Muzzleloader Range and Lethality

Consider the .44 Remington Magnum, fired out of a 6 inch vented barrel revolver. One excellent load is by Federal, P44SA, the moves a 280 grain Swift A-Frame out of the muzzle at 1170 fps. There is no dispute that this will drop any deer on the planet, quickly and efficiently, at 75 yards, so long as you put the bullet in the right place. At 75 yards, this bullet is going 1013 fps and the meaningless “kinetic energy” number so often talked about is 638 foot pounds of energy.

It hardly matters what this projectile is projected out of, whether handgun, rifle, or muzzleloader. If it impacts your target at 1013 fps, it will do the same thing and no game animal on the planet cares what kind of tube it came from.

A Parker 300 grain Match Hunter, fired at 2125 fps, has a higher impact velocity at 550 yards than this .44 RemMag load has . . . at the muzzle. In terms of lethality, it is only shot placement, for to say that any muzzleloader or other firearm that does this is a “550 yard” gun is quite easily shown. There no dispute, it is self-explanatory. That is if lethality is what the effective range of a firearm is supposed to be, and no one has a universal definition of what constitutes a “xxx yard gun,” a hazy theory at best.

Another easy and more practical way of determining range of a gun, is what you can confidently do with a center of the body hold and pulling the trigger, with no holdover or other knob-clicking. This is along the lines of the Jack O'Connor approach to “Maximum Point Blank Range Hunting.” The kill zone of a deer is 8 – 10 inches, but field accuracy shooting off-hand or leaning against a tree is hardly the same as shooting off the bench at a stationary piece of paper at a known distance, so a “6 inch MPBR” is used, meaning your bullet will never hit higher than 3 inches above your cross-hairs, or lower than 3 inches below your cross-hairs.

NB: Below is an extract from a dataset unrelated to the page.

DFT results

According to LDA, CaPbSe2 in R-3m has a lowest optical phonon at the zone centre (negative if imaginary) of 73.47 cm⁻¹. According to PBEsol, Fe15Co in Pm-3m, #221 (uniaxially strained by +2% along [001]) has a volume of 11.0 Å³ per atom. At the MACE-MPA-0 (machine-learned potential) level, NiPb3P4 in I-42m, #121 shows a volume of 26.1 Å³ per atom. According to PBEsol, Li2AgCl3 in Immm, #71 (+0.8% isotropic strain within the (100) plane) has an electron effective mass of 0.42 electron masses. At the PBEsol level, WMoSiN in Pmm2, #25 (uniaxially strained by +1% along [010]) shows a volume of 12.7 Å³ per atom. According to PBE, an isolated sheet of HfPt3Se8 (in-plane εxx = εyy = +0.8%) has an electron affinity of 4.72 eV. According to PBEsol, La3TiBi2O9 in Cmmm, #65 has a density of states within about 0.4 eV of the Fermi level of 0.642 states/eV per atom. At the PBE level, LiGa2 in P6/mmm (remark: doubtful) shows a mean Fermi velocity of 9.038 10⁵ m/s. At the PBE level, Cs2AgBiCl6 double perovskite in Fm-3m (-3.6% biaxial strain in the (111) plane) shows a hole mass (harmonic mean over directions) of 0.441 m_e, an energy relative to the unstrained cell of 9.510 meV/atom and a mean in-plane stress, positive in tension of -1.275 GPa. At the PBE level, PbSnSSe in P4/mmm, #123 (+2% strain along the [110] axis, no transverse cell relaxation) shows an energy relative to the unstrained cell of 3.821 meV/atom and a uniaxial stress, positive in tension of 2.171 GPa. According to PBE, AuCuSn2 in P-6m2 (+1.6% biaxial strain in the (0001) plane, other dimensions held) has a density of states within about 0.2 eV of the Fermi level of 0.369 states/eV per atom, an energy relative to the unstrained cell of 5.090 meV/atom and a mean in-plane stress, positive in tension of 2.434 GPa. At the rev-vdW-DF2 level, Mg in Im-3m shows a density of states within about 0.2 eV of the Fermi level of 0.384 states/eV per atom. According to r²SCAN, BaScBO3F2 in P-62c, #190 has a bulk modulus of 69 GPa. According to LDA, Hf4Nb in P-3m1, #164 (at p = 0.5 GPa) has a volume of 20.2 Å³ per atom. In experiments on ZrN (Fm-3m), the C44 is 138 GPa (295 K, neutron scattering), the Poisson's ratio is 0.25 and the Debye temperature is 515 K (B1, calorimetric, computed per mole of metal atoms, not per mole of all atoms, low-temperature specific heat). According to PBEsol, B1 zirconium(III) nitride has an elastic constant C44 of 122.6 GPa, a Poisson's ratio (Hill average) of 0.253, a longitudinal speed of sound in a polycrystal of 8.080 km/s, a transverse speed of sound in a polycrystal of 4.648 km/s and an elastic Debye temperature of 676.5 K. According to PBE, monoclinic CuF2 in P21/c (-4.5% uniaxial strain along [001]) (remark: not the ground state; doubtful) has a magnetic moment of 0.33 μB per atom. According to PBE, KTlI2 in P-3m1, #164 has a formation energy of -1.17 eV per atom. Experiment gives RuGe (P213) a band gap of 0.15 eV (B20 cubic, ceramic, electrical resistivity). At the HSE06 level, FeSi-type RuGe (remark: doubtful: the step to a band edge, which was taken from another method's bands, may not hold here) shows a theoretical smallest direct gap of 0.686 eV. At the PBE+U level, Mn2PdAg3O6 in C2/m, #12 shows a volume of 13.4 Å³ per atom. At the PET-OMAD-S (machine-learned potential) level, MgZnF4 in Cmmm, #65 (-1.5% isotropic strain within the (001) plane) shows a volume of 11.1 Å³ per atom. According to PET-MAD-S 1.6 (machine-learned potential), Ti3W4 in Fmmm (-0.8% uniaxial strain along [001]) has an energy relative to the unstrained cell of 0.646 meV/atom and a uniaxial stress, positive in tension of -1.603 GPa. According to PET-OMat-S (machine-learned potential), Ba2NbTiO6 in P4/mmm, #123 (shear strain of +6.75% between the [100] and [001] directions) has a lowest optical phonon at the zone centre (negative if imaginary) of -95.28 cm⁻¹. At the MACE-MPA-0+D3(BJ) (machine-learned potential) level, RbKCu2O4 in Amm2, #38 (remark: doubtful: it relaxed to a cell whose proportions differ from the given one's by over 8%) shows a volume of 18.1 Å³ per atom. According to rVV10, RhNi in R-3m, #166 has a density of states within about 0.2 eV of the Fermi level of 1.685 states/eV per atom, a mean Fermi velocity of 3.145 10⁵ m/s, a spin polarisation near the Fermi level of -26.36 % and a largest spin moment on one atom of 0.776 μB. According to PBEsol, CuAl3 in I4/mmm, #139 (in the AgAl3 lattice) has a density of states within about 0.2 eV of the Fermi level of 0.353 states/eV per atom, a mean Fermi velocity of 12.83 10⁵ m/s, a Drude plasma energy (mean over directions) of 10.20 eV, a Drude plasma energy (in the basal plane) of 10.35 eV, a Drude plasma energy (along c) of 9.907 eV and a resistivity times mean free path, ρλ (mean over directions) of 6.524 10⁻¹⁶ Ω m². According to LDA, Ge3Si7 in Cm, #8 has a volume of 20.3 Å³ per atom. In experiments on CdTe (F-43m), the band gap is 1.44 eV (298 K). At the SCAN level, zinc-blende cadmium(II) telluride shows a theoretical band gap of 1.01 eV. At the LDA level, wurtzite AlN in P63mc (-2.4% biaxial strain in the (0001) plane, other dimensions held) shows a mean distance to the nearest neighbour of 1.847 Å, a shortest distance from Al to its first shell of neighbours of 1.847 Å and a longest distance from Al to its first shell of neighbours of 1.868 Å. When unstrained ZrMo2O8 (C2/c) is measured, the volume is 13.00 Å³/atom (diffraction). At the PET-OMat-S (machine-learned potential) level, ZrMo2O8 in C2/c (+3% biaxial strain in the (010) plane) shows a volume of 13.8 Å³ per atom. According to PBE, Mg2InGaAl2O8 in Pm, #6 has a volume of 11.0 Å³ per atom. At the PBEsol level, TiTaC2 in P4/mmm, #123 (+2% strain along the [100] axis, no transverse cell relaxation) shows a lowest optical phonon at the zone centre (negative if imaginary) of 234.8 cm⁻¹. Experiment gives BiSbO4 (C2/c) at ambient pressure a volume of 12.86 Å³/atom (293 K, diffraction). At the PBEsol level, bismuth antimonate in P-4m2, #115 (at p = 5 GPa) shows a volume of 12.3 Å³ per atom.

Applying the “6 inch MPBR” method to the same Parker Match Hunter load, you have a 209 yard gun. The rest is a matter of your own judgment, taking into consideration ambient conditions such as wind, and animal movement. As long as you can put the bullet into a 6 inch circle with a single shot at a given range, under hunting conditions without fail, your gun is a 250 yard gun, a 350 yard gun, or a 550 yard deer gun. That's all up to you.

For a very soft shooting load, 80 grains by volume of Blackhorn 209 (56 grains weight) nets you a 170 yard 6 inch PBR load, MV about 1700 fps 15 foot instumental velocity with a 250 grain saboted bullet, ahead of the best slug gun loads available.